Jyotindra Jain (born 5 June 1943) is an Indian art historian and cultural historian, and museologist. A scholar on folk and ritual arts of India, he was the director of the National Crafts Museum, New Delhi, member secretary and professor (cultural archives), at Indira Gandhi National Centre for the Arts (IGNCA), New Delhi,[1] and also professor at the School of Arts and Aesthetics at Jawaharlal Nehru University, Delhi.[2][3] He has published a number of books on Indian folk art, including, Ganga Devi: Tradition and Expression in Mithila Painting, Other Masters: Five Contemporary Folk and Tribal Artists of India and Kalighat Painting: Images from a Changing World.
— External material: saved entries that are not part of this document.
First-principles data

With r2SCAN+rVV10, we obtain for LaSbTe [P4/nmm, tetragonal] an interband ε_2 at 3 eV of 10 and an interband ε_2 at 5 eV of 11.
Calculations on C4H5CdN3O6 [P21/c, monoclinic] with r2SCAN with spin–orbit coupling yield a spin splitting of the valence band of 0.00 meV, a coefficient α of the SOC-induced valence-band spin splitting of 0.00 eV Å, a spin splitting of the conduction band of 0.00 meV and a conduction-band spin-splitting constant α of 0.00 eV Å.
Calculations on CsCuNpTe3 [Cmcm] with r2SCAN+rVV10 yield an unsigned on-site spin magnetic moment (Np, w/ SOC) of 3.14 Bohr magnetons.
With r2SCAN+rVV10, we obtain for K2PtBr4 [P4/mmm] a DOS effective mass m_d* of the conduction band of 1.0 m0, a CB effective density of states at room temperature of 2.5e+19 cm⁻³, a gap to the next-higher conduction band of 3.71 eV, an effective mass of holes of 4.0 m0, a hole density-of-states effective mass of 6.9 m0 and a VB effective density of states at room temperature of 4.6e+20 cm⁻³.
Calculations on Zr6ON5 [C2/m] with r2SCAN (remark: metallic, and in good metals electrons carry most of the heat) yield a Pugh's ductility index (B/G) of 1.81, a longitudinal sound velocity v_L of 7.71 km s⁻¹, a speed of sound (transverse waves) of 4.34 km s⁻¹, an average speed of sound of 4.83 km s⁻¹, a T_Debye of 627 K and a minimal lattice thermal conductivity (k_min) of 1.7 W m-1 K-1.
Calculations on C12H8O4Pb [C2/c, monoclinic] with r2SCAN+rVV10 yield an average volume per atom of 10.3 Å³/atom.
Calculations on ScNiRhGa [F-43m] with r2SCAN yield a net magnetic moment μ of 0.16 μB per atom.
With r2SCAN, we obtain for GaPtPdTi [I-4m2, tetragonal] a 3d orbital population per Ti atom (occupied states) of 2.8, a centroid of the occupied Ti 3d PDOS (E_F = 0) of -2.53 eV, a 4d orbital population per Pd atom (occupied states) of 9.2, a centroid of the occupied Pd 4d PDOS (E_F = 0) of -3.99 eV, a 5d orbital population per Pt atom (occupied states) of 8.9 and a centroid of the occupied Pt 5d PDOS (E_F = 0) of -4.24 eV.
With r2SCAN, we obtain for CaOs2P2 [I4/mmm] a mean atoms-in-molecules (AIM) charge on Ca of 1.41 e, a mean atoms-in-molecules (AIM) charge on Os of -0.37 e and a mean atoms-in-molecules (AIM) charge on P of -0.34 e.
Calculations on C26H20N2O8 [P-1, triclinic] with r2SCAN+rVV10 yield a ⟨V_Bader⟩(C) of 9.5 Å^3, a ⟨V_Bader⟩(H) of 5.2 Å^3, a ⟨V_Bader⟩(O) of 17.2 Å^3 and a ⟨V_Bader⟩(N) of 13.9 Å^3.
With r2SCAN, we obtain for CoRh6Ga [C2/m] a ρλ along the worst axis of 20.9 ×10⁻¹⁶ Ω m².
Calculations on NH4LuP2O7 [P21/c, monoclinic] with r2SCAN yield a m_h* (∥ b) of 14 m0, a hole effective mass along a direction 3° from [101] of 15 m0 and a hole effective mass along a direction 10° from [10−1] of 35 m0.
Calculations on Sr2IO5 [C2, monoclinic] with r2SCAN yield a NN I–O separation of 1.83 Å and a NN Sr–O separation of 2.43 Å.
Calculations on TiLaO3Br [C2/m, monoclinic] with r2SCAN shifted to the HSE06 gap yield a zero-frequency electronic refractive index of 2.05, an ion-clamped dielectric constant of 4.22, a real part of the complex refractive index at 589 nm of 2.11, a Δn (long-wavelength limit) of 0.071, a double refraction for 589 nm light of 0.077 and an Abbe value of 27.
Calculations on HgSrBaAs2 [Cmc21, orthorhombic] with r2SCAN+rVV10 yield an absolute value of the nuclear quadrupole coupling constant of strontium of 15.6 MHz and a highest-frequency Sr NQR line of 2.54 MHz.
Calculations on Zr4Sc [Imma, orthorhombic] with r2SCAN yield an electric field gradient (EFG) V_zz at scandium nuclei of 1.44 ×10²¹ V/m², a η_Q(Sc) of 0.69, an absolute value of the nuclear quadrupole coupling constant of scandium of 7.67 MHz and a highest-frequency Sc NQR line of 1.56 MHz.
Calculations on SrPdGa2Ge [Imm2] with r2SCAN yield a 4s orbital population per Ge atom (occupied states) of 1.4, a centroid of the occupied Ge 4s PDOS (E_F = 0) of -8.85 eV, a 4p orbital population per Ge atom (occupied states) of 3.1 and a centroid of the occupied Ge 4p PDOS (E_F = 0) of -2.99 eV.
With r2SCAN+U, we obtain for Co3Se4O10Cl2 [C2/m, monoclinic] a slope of E_g versus pressure of -38.9 meV/GPa, a calculated dE_g/d ln V of 1.58 eV, a calculated dE_g^dir/d ln V of 0.65 eV, a volume scaling exponent of the magnetic moment of 0.03 and a bulk modulus of 40.6 GPa.
Calculations on IrRhNiZr [Pmmm, orthorhombic] with r2SCAN yield an interband ε_2 at 3 eV of 25 and an interband ε_2 at 5 eV of 10.
Calculations on ZnAu6Pt [I4/mmm, tetragonal] with r2SCAN yield a plasma energy ħω_p of 6.68 eV, a root-mean-square Fermi velocity of 9.37 ×10⁵ m/s, a ρ·λ of 11.2 ×10⁻¹⁶ Ω m², a smallest principal plasma frequency of 6.63 eV, a largest intraband plasma frequency of 6.78 eV and a product of bulk resistivity and mean free path (ρ_0λ) along the optimal axis of 10.7 ×10⁻¹⁶ Ω m².
Calculations on Zn2Y5Te2 [Cmcm, orthorhombic] with r2SCAN+rVV10 yield a partial DOS of Y 4d states at E_F per eV and Y atom of 1.00, a partial DOS of Zn 3d states at E_F per eV and Zn atom of 0.018, a partial DOS of Te 5s states at E_F per eV and Te atom of 0.011 and a partial DOS of Te 5p states at E_F per eV and Te atom of 0.046.
Calculations on RhFe3Sc2 [P63/mmc, hexagonal] with r2SCAN yield an electric field gradient (EFG) V_zz at scandium nuclei of -0.23 ×10²¹ V/m², a η_Q(Sc) of 0.00, an absolute value of the nuclear quadrupole coupling constant of scandium of 1.22 MHz, a highest-frequency Sc NQR line of 0.262 MHz, an electric field gradient (EFG) V_zz at iron nuclei of -5.44 ×10²¹ V/m² and a η_Q(Fe) of 0.30.
With r2SCAN, we obtain for AlNiP [F-43m, cubic] (remark: metallic, and in good metals electrons carry most of the heat) a κ_el at room temperature from the Wiedemann–Franz relation of 28 W m-1 K-1, a Pugh's ductility index (B/G) of 2.84, a longitudinal sound velocity v_L of 6.74 km s⁻¹, a speed of sound (transverse waves) of 3.30 km s⁻¹, an average speed of sound of 3.70 km s⁻¹, a T_Debye of 465 K and a minimal lattice thermal conductivity (k_min) of 1.3 W m-1 K-1.
With r2SCAN+U, we obtain for Mn2P4O13 [C2221, orthorhombic] a formation energy of -2.31 eV atom⁻¹.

Jain was born in Indore.[4] His older sister is poet Jyotsna Milan.[5] He did his B.A. from the University of Bombay (now known as University of Mumbai), in 1963, followed by an M. A. in Ancient Indian Culture in 1965, also from the university. Next he received an Austrian Government Post-Graduate Scholarship (1970–1972); this helped him do a Certificate in museology from the University of Vienna in 1972, which led to a Ph.D. in Anthropology, in 1972, and ethnographic field research in Gujarat, Rajasthan, Madhya Pradesh, Maharashtra and Orissa.[6]
Career
Starting in 1975 and till 1978, he conducted field work in Gujarat to set up a Museum of Folk Art for the Shreyas Foundation. Later, as an Alexander von Humboldt Fellow at Heidelberg University (1972–1979), he taught for one year at the South Asia Institute at the university.[6]
In 1986 and 1989, he received fellowships from the Asian Cultural Council which allowed him to visit museums, observe the arts culture, and meet with museum specialists in the United States.
Over the years, he has published a number of books including, Ganga Devi: Tradition and Expression in Mithila Painting (1996); Other Masters: Five Contemporary Folk and Tribal Artists of India (1998); Picture Showmen: Insights into the Narrative Tradition in Indian Art (1998); Kalighat Painting: Images from a Changing World (1999); Indian Popular Culture: ‘The Conquest of the World as Picture (2004), and India’s popular Culture. Iconic spaces and fluid images (2007).
A member-secretary of IGNCA, Delhi, he curated a retrospective exhibition of photographs by Lala Deen Dayal at IGNCA, in 2010.[7]